I normally would use other shaped cutters and colored frosting, but re-injured my shoulder while decorating the house and have taken a short cut this year.


1 cup shortening

1 cup sugar

2 eggs

1 teaspoon vanilla

2 3/4 cups flour

3/4 teaspoon salt

1/2 teaspoon baking powder

1/2 teaspoon baking soda

Cream shortening and sugar.  Beat in eggs and vanilla.  Blend in dry ingredients.  Chill at least 3 hours.  Roll out and cut with cookie cutters.  If you choose, you can sprinkle with colored sugar before baking, or frost after baked cookies have cooled.  Bake at 375 for 8-10 minutes.


(This recipe comes from a 1975 Wilton instruction booklet and makes 3 1/2 cups of frosting)

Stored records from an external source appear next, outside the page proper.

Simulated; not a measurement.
{"formula": "CaCu", "space_group": "P2_1/m", "property": "relaxed structure and formation energy", "method": {"name": "r²SCAN", "program": "dft", "known_error": "On alloys and other crystals with few anions or none in our tests, it missed measured formation enthalpies by 0.05 eV per atom and volumes by 1.5% on average."}, "notes": ["A learned potential took the relaxation's first steps, and DFT finished it. No distortion of lower symmetry was looked for, except any that an order of spins or orbitals brings, so the crystal may be unstable against one.", "The hull is built from a list of measured and predicted phases of these elements, in the same method. Most of those were relaxed by a learned potential and then loosely by DFT, which in a few left the potential's cell as it was.", "In our tests the cohesive energies of 22 transition metals missed by 0.4 eV per atom on average, and a compound carries its elements' errors in proportion.", "The states at the Fermi level are averaged over about 0.1 eV.", "A label such as Ca1 counts that element's sites, in the structure's order.", "The formation energy is relative to fcc Ca and fcc Cu."], "values": {"formation_energy_eV_per_atom": -0.108, "energy_above_hull_meV_per_atom": 0, "cohesive_energy_eV_per_atom": 3.1, "band_gap_eV": 0.0, "states_at_fermi_level_per_eV_per_atom": 0.48, "unenhanced_sommerfeld_coefficient_mJ_per_K2_per_mol_of_atoms": 1.13, "density_g_per_cm3": 3.65, "volume_Å3_per_atom": 23.59, "magnetic_order": "none", "dimensions_of_bonding": 3, "is_polar": false, "nearest_neighbours_Å": {"Cu–Cu": 2.44, "Ca–Cu": 2.99}, "neighbours": {"Ca1, Ca2, Ca3, Ca4 and Ca5": "7 Cu at 2.99 to 3.25 Å and 6 Ca at 3.71 to 3.77 Å", "Cu1, Cu2, Cu3, Cu4 and Cu5": "2 Cu at 2.44 Å (119° apart) and 7 Ca at 2.99 to 3.25 Å"}, "lowest_mixture_of_other_formulas": [{"formula": "Ca3Cu2", "space_group": "Cmc2_1", "share_of_atoms": 0.769, "formation_energy_eV_per_atom": -0.092, "structure_is_by_analogy": true}, {"formula": "CaCu5", "space_group": "P6/mmm", "share_of_atoms": 0.231, "formation_energy_eV_per_atom": -0.115, "structure_is_from": "the Materials Project"}], "energy_above_that_mixture_meV_per_atom": -10}, "measured": ["Measured: density 3.53 g/cm³ (β, X-ray diffraction)."], "structure": {"cell": {"a": 5.779, "b": 4.207, "c": 19.468, "beta": 94.6}, "sites": [["Ca", "2e", 0.051, 0.25, 0.1714], ["Ca", "2e", 0.4342, 0.25, 0.7719], ["Ca", "2e", 0.6411, 0.25, 0.5719], ["Ca", "2e", 0.7396, 0.25, 0.9721], ["Ca", "2e", 0.8508, 0.25, 0.3713], ["Cu", "2e", 0.1031, 0.25, 0.5116], ["Cu", "2e", 0.2473, 0.25, 0.9114], ["Cu", "2e", 0.312, 0.25, 0.3114], ["Cu", "2e", 0.5571, 0.25, 0.1113], ["Cu", "2e", 0.8947, 0.25, 0.7117]], "relaxed_in": "r²SCAN", "before_relaxation": {"source": "a calculated one from the Materials Project", "space_group": "P2_1/m", "cell": {"a": 5.787, "b": 4.188, "c": 19.558, "beta": 94.56}, "sites": [["Ca", "2e", 0.0459, 0.25, 0.1713], ["Ca", "2e", 0.44, 0.25, 0.7717], ["Ca", "2e", 0.6446, 0.25, 0.5721], ["Ca", "2e", 0.7408, 0.25, 0.9722], ["Ca", "2e", 0.8452, 0.25, 0.3715], ["Cu", "2e", 0.1042, 0.25, 0.5113], ["Cu", "2e", 0.25, 0.25, 0.9115], ["Cu", "2e", 0.3049, 0.25, 0.3114], ["Cu", "2e", 0.5528, 0.25, 0.1115], ["Cu", "2e", 0.9036, 0.25, 0.7116]]}}, "notes_on_the_results": {"notes": ["Another structure of this formula, one from the Materials Project in space group Pnma, lies 1 meV per atom above the crystal, which counts as a tie, and has nearly the same volume.", "The relaxed crystal is itself among the listed phases, one from the Materials Project, and the Materials Project or the COD lists a sample in its space group.", "No lower state came from starting with parallel or opposed spins."]}, "run_times": {"relaxation_and_ground_state": ["r²SCAN single point (20 atoms, 24 k-points, spin-polarised): 3.0 min on 4 vCPUs (Intel Xeon).", "r²SCAN single point, 14 runs (20 atoms): from 21 s (72 k-points, light settings) to 4.8 min (72 k-points, spin-polarised, light settings) on 16 vCPUs, summing to 34 min.", "r²SCAN relaxation (20 atoms, 96 k-points, 4 steps): 96 s on 16 vCPUs (Intel Xeon).", "r²SCAN single point with band energies (20 atoms, 96 k-points, bands at 169 k-points): 1.8 min on 16 vCPUs (AMD EPYC).", "Together these used 10 vCPU-hours."]}}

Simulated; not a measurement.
{"formula": "CsBiCo2Br8", "space_group": "R-3", "property": "magnetic ordering temperature, exchange couplings and magnons", "method": {"name": "r²SCAN+U+rVV10 (U = 2.3 eV on Co) fit to collinear orders' energies, with a classical Monte Carlo", "program": "The DFT code and UppASD 6.0.2", "known_error": "On oxides and fluorides with a U it was mostly too low, and came within a quarter of the measured ordering temperature for 7 of 9 in our first test but only 1 of 11 in a second, where it gave 0.1 to 2 times the measured one, and it was far too high for a ferromagnetic iodide."}, "notes": ["These values belong to the calculated collinear order, which may well not be the real one, and another order would have others.", "The couplings are from the energies of collinear orders, with the relaxed crystal held. 12 runs were made, in cells of up to 24 atoms. The k-meshes have 12 to 32 points.", "The model leaves out anisotropy, which can hold a collinear order against a small gain.", "The Curie–Weiss temperature is much rougher than an ordering temperature, and can have the wrong sign where couplings compete.", "A coupling's neighbours are the number of such pairs that an atom of its first site has, on average.", "With the same couplings, quantum spins S would have mean-field and Curie–Weiss temperatures (S + 1)/S times as large as these classical ones.", "With a U the couplings and magnons may still be too strong. Classical spins order too low, which can hide that in the temperature.", "The values leave out spin–orbit coupling.", "The remaining notes are on the crystal's structure and ground state.", "In our tests on five chlorides and bromides, the gap in r²SCAN with a U was up to 1.5 eV too narrow.", "With spin–orbit coupling a gap in r²SCAN+U+rVV10 is usually too narrow, so it needn't be nearer the real one than the gap without.", "r²SCAN+U+rVV10 can choose the wrong magnetic order, or give one to a crystal that really has none."], "caution": "Some of these results are doubtful; see the notes after them.", "structure": {"cell": {"a": 6.786, "c": 29.138}, "sites": [["Cs", "3a", 0, 0, 0], ["Bi", "3b", 0, 0, 0.5], ["Co", "6c", 0, 0, 0.2504], ["Br", "6c", 0, 0, 0.3307], ["Br", "18f", 0.0167, 0.3539, 0.5567]], "relaxed_in": "r²SCAN+U+rVV10 (U = 2.3 eV on Co)", "starting_structure": "a calculated one from the Alexandria database"}, "values": {"neel_temperature_K": null, "mean_field_temperature_K": null, "curie_weiss_temperature_K": -3.4, "model_keeps_the_order": false, "magnon_bandwidth_meV": null, "mean_spins_with_what_they_induce_μB": {"Co": 3.0}, "chief_couplings": [{"pair": "Co–Co", "distance_Å": 6.22, "neighbours": 3, "spins": "opposed", "J_meV": 0.05}, {"pair": "Co–Co", "distance_Å": 6.26, "neighbours": 3, "spins": "opposed", "J_meV": -0.09}, {"pair": "Co–Co", "distance_Å": 9.21, "neighbours": 3, "spins": "opposed", "J_meV": 0.0}, {"pair": "Co–Co", "distance_Å": 9.23, "neighbours": 3, "spins": "opposed", "J_meV": -0.25}]}, "ground_state": {"method": "r²SCAN+U+rVV10", "program": "dft", "energy_above_hull_meV_per_atom": 52, "magnetic_order": "antiferromagnetic"}, "notes_on_the_results": {"notes": ["They are fitted to E = −Σ J e·e over pairs of unit vectors, so a positive J favours parallel spins. There are 5 couplings, out to 9.2 Å, which take in those of longer bonds. Of the couplings, 1 is too small to tell from none, and taken as none. The fit misses the energies by 0.00 meV per spin, where those energies span 1.1 meV per spin. One of the orders lies 0.14 meV per spin below the calculated order.", "All of one atom's couplings add up to: Co +0.87 meV. In such a sum each counts as positive where it favours this order. In the model, parallel spins lie 0.87 meV per spin above this order, with the structure held.", "Cooled in UppASD, the model ends in another collinear order, 0.13 meV per spin below this order. That gain is 23.3% of the cooled state's energy. In that state the Co–Co pairs at 6.22 Å that are opposed in this order have a mean cosine of +1.00, and the Co–Co pairs at 9.21 Å that are opposed in this order have a mean cosine of +1.00.", "In a classical Monte Carlo (UppASD) the cooled state orders at 3.4 K, against 4.4 K in mean field. Since that state isn't the collinear order that was calculated, neither of its temperatures is given as a value. The order's stiffness depends on distant couplings, which stand in for all longer ones, so the Monte Carlo's figure is rough."]}, "run_times": {"this_property": ["r²SCAN+U+rVV10 single point, 2 runs (12 atoms, 32 k-points, spin-polarised): 19 to 36 s each on 4 vCPUs (Intel Xeon).", "r²SCAN+U+rVV10 single point, 10 runs (24 atoms, spin-polarised): from 9 s (16 k-points) to 21 s (12 k-points) on 16 vCPUs, summing to 2.5 min.", "UppASD, classical Heisenberg Monte Carlo temperature scan with the model's ground state (2 spins and 12 couplings per cell, supercells of some thousands of spins): 31 s on 16 vCPUs (AMD EPYC).", "Together these used 51 vCPU-minutes."]}}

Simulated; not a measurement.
{"formula": "PdAgGa3", "space_group": "C2/m", "property": "optical response and colour of a metal", "method": {"name": "r²SCAN", "program": "dft", "known_error": "In our tests on 21 metals, its reflectance near 633 nm missed the measured one by 4 percentage points in the median, but by 19 to 28 in copper, TiN and AuAl₂, and in an earlier test by 38 in VN."}, "notes": ["The spectrum is that of independent particles, without local fields or spin–orbit coupling. The free electrons' damping isn't calculated, but taken as 0.1 eV. The transitions between bands are smeared by 0.1 eV, and their lifetimes, which would smooth peaks and dips, are left out.", "A reflectance is a flat surface's at normal incidence, and the colour is that of its mirror reflection in daylight. They and ε are means over polarisations. The film is free-standing and has that mean ε, and the sunlight is AM1.5G. The sphere is far smaller than the wavelength, and a value for a range is a mean over photon energy.", "r²SCAN puts the filled d bands of Ag too high, so any transitions from them begin too low, in a true metal by some tenths of an eV.", "The lowest plasmon is taken as the first energy at which ε₁ rises through zero with an ε₂ under 2, or under 5 if that zero is sharp. The strongest peak of energy loss can lie far higher. Over 8 eV ε₁ often grazes zero, so the plasmon can be many eV wide, and another zero could have counted. Its energy hasn't been tested against measurement."], "structure": {"cell": {"a": 7.12, "b": 7.357, "c": 6.677, "beta": 102.48}, "sites": [["Pd", "4i", 0.1024, 0, 0.3374], ["Ag", "4i", 0.4361, 0, 0.1837], ["Ga", "4g", 0, 0.1845, 0], ["Ga", "8j", 0.2187, 0.1869, 0.6816]], "relaxed_in": "r²SCAN", "starting_structure": "a calculated one from the Alexandria database"}, "values": {"unscreened_plasma_energy_of_free_electrons_eV": 5.36, "least_unscreened_plasma_energy_over_polarisations_eV": 4.46, "polarisation_of_plasmon_and_onset": "in the direction in which the crystal conducts best", "lowest_plasmon_eV": 13.22, "interband_onset_eV": null, "reflectance_percent": {"450 nm": 65, "550 nm": 66, "633 nm": 69, "650 nm": 69}, "permittivity_at_633_nm": {"ε1": -15, "ε2": 26}, "interband_ε2": {"0.5 eV": 82, "0.75 eV": 61, "1 eV": 49, "1.25 eV": 41, "1.5 eV": 35, "2 eV": 24, "3 eV": 12, "5 eV": 5.6}, "plasmonic_quality_−ε1/ε2_at_633_nm": 0.56, "colour_CIELAB": {"L*": 85, "a*": 2, "b*": 2, "C*": 2}, "sunlight_absorbed_by_an_opaque_piece_percent": 30, "daylight_through_a_10_nm_film_percent": 19, "width_of_hyperbolic_range_eV": 0.0, "absorption_of_a_small_sphere_in_water_um2_per_um3": {"400 to 700 nm": 13, "700 to 1350 nm": 3.5}, "mean_interband_ε2_from_800_to_2500_nm": 52}, "ground_state": {"method": "r²SCAN", "program": "dft", "energy_above_hull_meV_per_atom": 97, "magnetic_order": "none"}, "notes_on_the_results": {"notes": ["The free electrons' plasma energy is 5.36 eV (5.8 nearly perpendicular to the ab plane, 5.7 along b and 4.5 at 4° from a). The plasmon is given for light polarised in the direction in which the crystal conducts best. With the transitions between bands, the lowest plasmon lies at 13.22 eV, where that polarisation's ε₁ rises through zero and ε₂, with the free electrons' part, is 1.0.", "For light polarised in the direction in which the crystal conducts best, the ε₂ of the transitions between bands is already over 1 at 0.3 eV, the lowest energy that is looked at, so no onset is given. A clear window, in which it stays under 1 just above the plasmon, is looked for only where the plasmon lies under 5 eV.", "At 633 nm, by axis, ε is −19 + 26i along b, −18 + 30i at 29° from c and −6.5 + 22i at 17° from a. Depending on the polarisation, the reflectance runs from 62 to 73%, a contrast of 12 points by the unrounded values.", "The absorption of a small sphere of it in water has no strong, clear peak between 0.5 and 5 eV, but rises to 95 μm² per μm³ by 5 eV. The sphere's plasmon needs ε₁ near −3.5 and a small ε₂."]}, "run_times": {"this_property": ["r²SCAN single point with independent-particle optics (10 atoms, 405 k-points, 138 bands, k·p interpolation between the k-points): 30 s on 16 vCPUs (AMD EPYC)."]}}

1/2 cup butter or margarine

1/2 cup solid vegetable shortening

1/8 teaspoon salt

1 1/2 teaspoons vanilla

5 cups confectioner’s sugar  (there are 4 cups to a pound)

1/4 cup and 1 tablespoon milk.

Cream butter and shortening in a large mixing bowl using an electric mixer.  Add vanilla and salt.  Gradually add sugar one cup at a time, beating well after each addition.  Add milk and beat at high speed until light and fluffy.

I find with my small hand mixer, it is difficult to mix all the sugar in as the consistency is too stiff for the mixer to handle well.  If this happens, I add the milk after two or three cups of sugar, mix it well and then add the remaining sugar.